Green scenery, blue Caribbean water, and the aroma of coffee and sweet local lemons turn a punishing ride into a cherished memory.

Smells sweet and warm mingled with my own salty sweat as we mountain biked a winding road on the crest of a ridge. A gorgeous breeze cooled the deep Dominican heat. The scenery was green, green, green - surrounded by Caribbean water in the distance and dotted with egrets, cows, donkeys, chickens, hanging laundry and happy children racing to slap us a high five as we whizzed by.

The Dominican Republic is a mountain biker’s paradise.

Our ride was coordinated by Iguana Mama mountain bike outfitters in Cabarete. Anyone in town can point you to the Iguana Mama herself, Patricia Thorndike de Suriel, or simply Trish. U.S.-born and married to a Dominican, de Suriel is loved by the locals. Twenty percent of Iguana Mama’s income is donated to the area’s schools and parks.

We rode through coffee plantations and palm-lined villages, and crossed rivers in which people were pounding their laundry clean. They laughed at us as we splashed past and unintentionally laid out our bikes in midstream.

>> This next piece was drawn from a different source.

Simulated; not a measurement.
{"formula": "Ba6Pt2P", "space_group": "C2/m", "property": "plasma frequency and Fermi velocity", "method": {"name": "r²SCAN+rVV10", "program": "The DFT code and BoltzTraP2 26.3.1", "known_error": "In our tests on 28 metals, its plasma frequencies missed the measured ones by 13% in the median and were mostly too high, most of all in the magnets Fe and FeSn, at 1.7 and 2.6 times the measured."}, "notes": ["BoltzTraP2 interpolated the bands from 384 irreducible k-points. The sums over the Fermi surface are at 300 K, without spin–orbit coupling. The plasma frequency is Drude's, unscreened. All electrons are taken to have one mean free path λ, which isn't calculated. Correlations that make electrons heavier are left out."], "structure": {"cell": {"a": 19.955, "b": 4.58, "c": 9.402, "beta": 103.93}, "sites": [["Ba", "4i", 0.1623, 0, 0.1072], ["Ba", "4i", 0.1733, 0, 0.5668], ["Ba", "4i", 0.494, 0, 0.7658], ["Pt", "4i", 0.3332, 0, 0.6624], ["P", "2a", 0, 0, 0]], "relaxed_in": "r²SCAN+rVV10", "starting_structure": "a calculated one from the Alexandria database"}, "values": {"plasma_frequency_eV": 1.57, "rms_fermi_velocity_1e5_m_per_s": 3.22, "resistivity_times_mean_free_path_1e-16_ohm_m2": 66.6, "lowest_plasma_frequency_eV": 1.34, "highest_plasma_frequency_eV": 1.69, "resistivity_times_mean_free_path_along_best_axis_1e-16_ohm_m2": 59.4, "resistivity_times_mean_free_path_along_worst_axis_1e-16_ohm_m2": 86.5}, "ground_state": {"method": "r²SCAN+rVV10", "program": "dft", "energy_above_hull_meV_per_atom": 35, "magnetic_order": "none"}, "notes_on_the_results": {"notes": ["The plasma frequency is 1.69 eV along b, 1.66 at 2° from c and 1.34 at 2° from the normal to the bc plane, with a root mean square of 1.57. On their own k-mesh, these sums have 0.42 states per eV and atom at the Fermi level.", "The resistivity times λ is 59.4 × 10⁻¹⁶ Ω m² along c, 60.0 along b and 86.5 normal to the bc plane, with a harmonic mean of 66.6."]}, "run_times": {"this_property": ["r²SCAN+rVV10 single point with band energies, 5 runs (9 atoms, 120 k-points): from 13 s (bands at 58 k-points) to 28 s (bands at 320 k-points) on 16 vCPUs, summing to 99 s.", "BoltzTraP2, band interpolation and Boltzmann transport, 3 runs (9 atoms, 5 bands): from 2 s (58 irreducible k-points) to 4 s (384 irreducible k-points) on 4 vCPUs (Intel Xeon), summing to 8 s.", "Together these used 27 vCPU-minutes."]}}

0.3334, 0.1639, 0.5903], ["Ga", 0.4957, 0.4976, 0.5964], ["Ga", 0.6696, 0.8311, 0.5977], ["Ga", 0.4996, 0.9941, 0.5986], ["Ga", 0.669, 0.3292, 0.5973], ["Ga", 0.8312, 0.6619, 0.5975], ["Ga", 0.8343, 0.1648, 0.5983], ["N", 0.1648, 0.6632, 0.584], ["N", 0.3333, 0.9958, 0.5845], ["N", 0.1654, 0.1619, 0.5835], ["N", 0.3314, 0.498, 0.5831], ["N", 0.5003, 0.829, 0.5843], ["N", 0.5016, 0.3307, 0.5833], ["N", 0.6653, 0.6634, 0.5836], ["N", 0.8349, 0.9998, 0.5838], ["N", 0.6643, 0.1613, 0.5843], ["N", 0.8345, 0.4971, 0.5841], ["N", 0.9991, 0.8281, 0.5841], ["N", 0.9983, 0.3288, 0.5835], ["Ga", 0.1661, 0.6658, 0.5427], ["Ga", 0.3334, 0.9972, 0.5419], ["Ga", 0.1646, 0.166, 0.5415], ["Ga", 0.3331, 0.5004, 0.5421], ["Ga", 0.5002, 0.8323, 0.5427], ["Ga", 0.5021, 0.3347, 0.5414], ["Ga", 0.667, 0.667, 0.5423], ["Ga", 0.8333, 0.0003, 0.5425], ["Ga", 0.6665, 0.1657, 0.5427], ["Ga", 0.8343, 0.5002, 0.5425], ["Ga", 0.0001, 0.8324, 0.5427], ["Ga", 0.9991, 0.3328, 0.5424], ["N", 0.0, 0.5, 0.5287], ["N", 0.1667, 0.8333, 0.5287], ["N", 0.0, 0.0, 0.5287], ["N", 0.1667, 0.3333, 0.5287], ["N", 0.3333, 0.6667, 0.5287], ["N", 0.3333, 0.1667, 0.5287], ["N", 0.5, 0.5, 0.5287], ["N", 0.6667, 0.8333, 0.5287], ["N", 0.5, 0.0, 0.5287], ["N", 0.6667, 0.3333, 0.5287], ["N", 0.8333, 0.6667, 0.5287], ["N", 0.8333, 0.1667, 0.5287], ["Ga", 0.0, 0.5, 0.487], ["Ga", 0.1667, 0.8333, 0.487], ["Ga", 0.0, 0.0, 0.487], ["Ga", 0.1667, 0.3333, 0.487], ["Ga", 0.3333, 0.6667, 0.487], ["Ga", 0.3333, 0.1667, 0.487], ["Ga", 0.5, 0.5, 0.487], ["Ga", 0.6667, 0.8333, 0.487], ["Ga", 0.5, 0.0, 0.487], ["Ga", 0.6667, 0.3333, 0.487], ["Ga", 0.8333, 0.6667, 0.487], ["Ga", 0.8333, 0.1667, 0.487], ["N", 0.1667, 0.6667, 0.4733], ["N", 0.3333, 1.0, 0.4733], ["N", 0.1667, 0.1667, 0.4733], ["N", 0.3333, 0.5, 0.4733], ["N", 0.5, 0.8333, 0.4733], ["N", 0.5, 0.3333, 0.4733], ["N", 0.6667, 0.6667, 0.4733], ["N", 0.8333, 1.0, 0.4733], ["N", 0.6667, 0.1667, 0.4733], ["N", 0.8333, 0.5, 0.4733], ["N", 0.0, 0.8333, 0.4733], ["N", 1.0, 0.3333, 0.4733], ["Ga", 0.1667, 0.6667, 0.4317], ["Ga", 0.3333, 1.0, 0.4317], ["Ga", 0.1667, 0.1667, 0.4317], ["Ga", 0.3333, 0.5, 0.4317], ["Ga", 0.5, 0.8333, 0.4317], ["Ga", 0.5, 0.3333, 0.4317], ["Ga", 0.6667, 0.6667, 0.4317], ["Ga", 0.8333, 1.0, 0.4317], ["Ga", 0.6667, 0.1667, 0.4317], ["Ga", 0.8333, 0.5, 0.4317], ["Ga", 0.0, 0.8333, 0.4317], ["Ga", 1.0, 0.3333, 0.4317], ["N", 0.0, 0.5, 0.418], ["N", 0.1667, 0.8333, 0.418], ["N", 0.0, 0.0, 0.418], ["N", 0.1667, 0.3333, 0.418], ["N", 0.3333, 0.6667, 0.418], ["N", 0.3333, 0.1667, 0.418], ["N", 0.5, 0.5, 0.418], ["N", 0.6667, 0.8333, 0.418], ["N", 0.5, 0.0, 0.418], ["N", 0.6667, 0.3333, 0.418], ["N", 0.8333, 0.6667, 0.418], ["N", 0.8333, 0.1667, 0.418], ["Ga", 0.0, 0.5, 0.3763], ["Ga", 0.1667, 0.8333, 0.3763], ["Ga", 0.0, 0.0, 0.3763], ["Ga", 0.1667, 0.3333, 0.3763], ["Ga", 0.3333, 0.6667, 0.3763], ["Ga", 0.3333, 0.1667, 0.3763], ["Ga", 0.5, 0.5, 0.3763], ["Ga", 0.6667, 0.8333, 0.3763], ["Ga", 0.5, 0.0, 0.3763], ["Ga", 0.6667, 0.3333, 0.3763], ["Ga", 0.8333, 0.6667, 0.3763], ["Ga", 0.8333, 0.1667, 0.3763], ["N", 0.1667, 0.6667, 0.3627], ["N", 0.3333, 1.0, 0.3627], ["N", 0.1667, 0.1667, 0.3627], ["N", 0.3333, 0.5, 0.3627], ["N", 0.5, 0.8333, 0.3627], ["N", 0.5, 0.3333, 0.3627], ["N", 0.6667, 0.6667, 0.3627], ["N", 0.8333, 1.0, 0.3627], ["N", 0.6667, 0.1667, 0.3627], ["N", 0.8333, 0.5, 0.3627], ["N", 0.0, 0.8333, 0.3627], ["N", 1.0, 0.3333, 0.3627], ["H", 0.3333, 1.0, 0.341], ["H", 0.1667, 0.1667, 0.341], ["H", 0.3333, 0.5, 0.341], ["H", 0.5, 0.8333, 0.341], ["H", 0.6667, 0.6667, 0.341], ["H", 0.6667, 0.1667, 0.341], ["H", 0.8333, 0.5, 0.341], ["H", 0.0, 0.8333, 0.341], ["H", 1.0, 0.3333, 0.341], ["Ga", 0.0014, 0.4977, 0.0018], ["Ga", 0.157, 0.8269, 0.9994], ["Ga", 0.0031, 0.0076, 0.9998], ["Ga", 0.1685, 0.3376, 0.9974],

Refreshed by the spill, my husband and I continued, swooping downhill. We screeched to a halt at a local fruit stand that offered sapote, passion fruit, guanabana, sweet lemons, anon, raw cane and more. The fruit kept our raging appetites in check until we finished our descent at the Blue Moon restaurant.

This place doesn’t knock your socks off. It peels them off, slowly, sumptuously, sensually. In the cool of the evening, under a palm-frond shelter, we gorged ourselves on Blue Moon’s Indian delights delicately laid out for us on giant plantain leaves.

What a ride. What a finale.

On the last evening of our journey Trish arranged for us to punish our legs with a ride up the base of Pico Duarte mountain. We climbed through changing forests and giant cabbage fields, following stream beds in the hills. Workers waved at us as we passed.

When we reached the flanks of the mountain that evening, young children ran out to our bonfire and taught us to dance their favorite meringue style. Even the 2-year-olds had it down, rhythmically swinging their hips to the celebratory beat.

As we danced under the stars by firelight, some locals cooked a dinner called Chambre or Dominican Stew. We ate as the evening wore on, telling tales of past adventures until we fell asleep by the glowing coals of the fire - completely spent and comfortably full.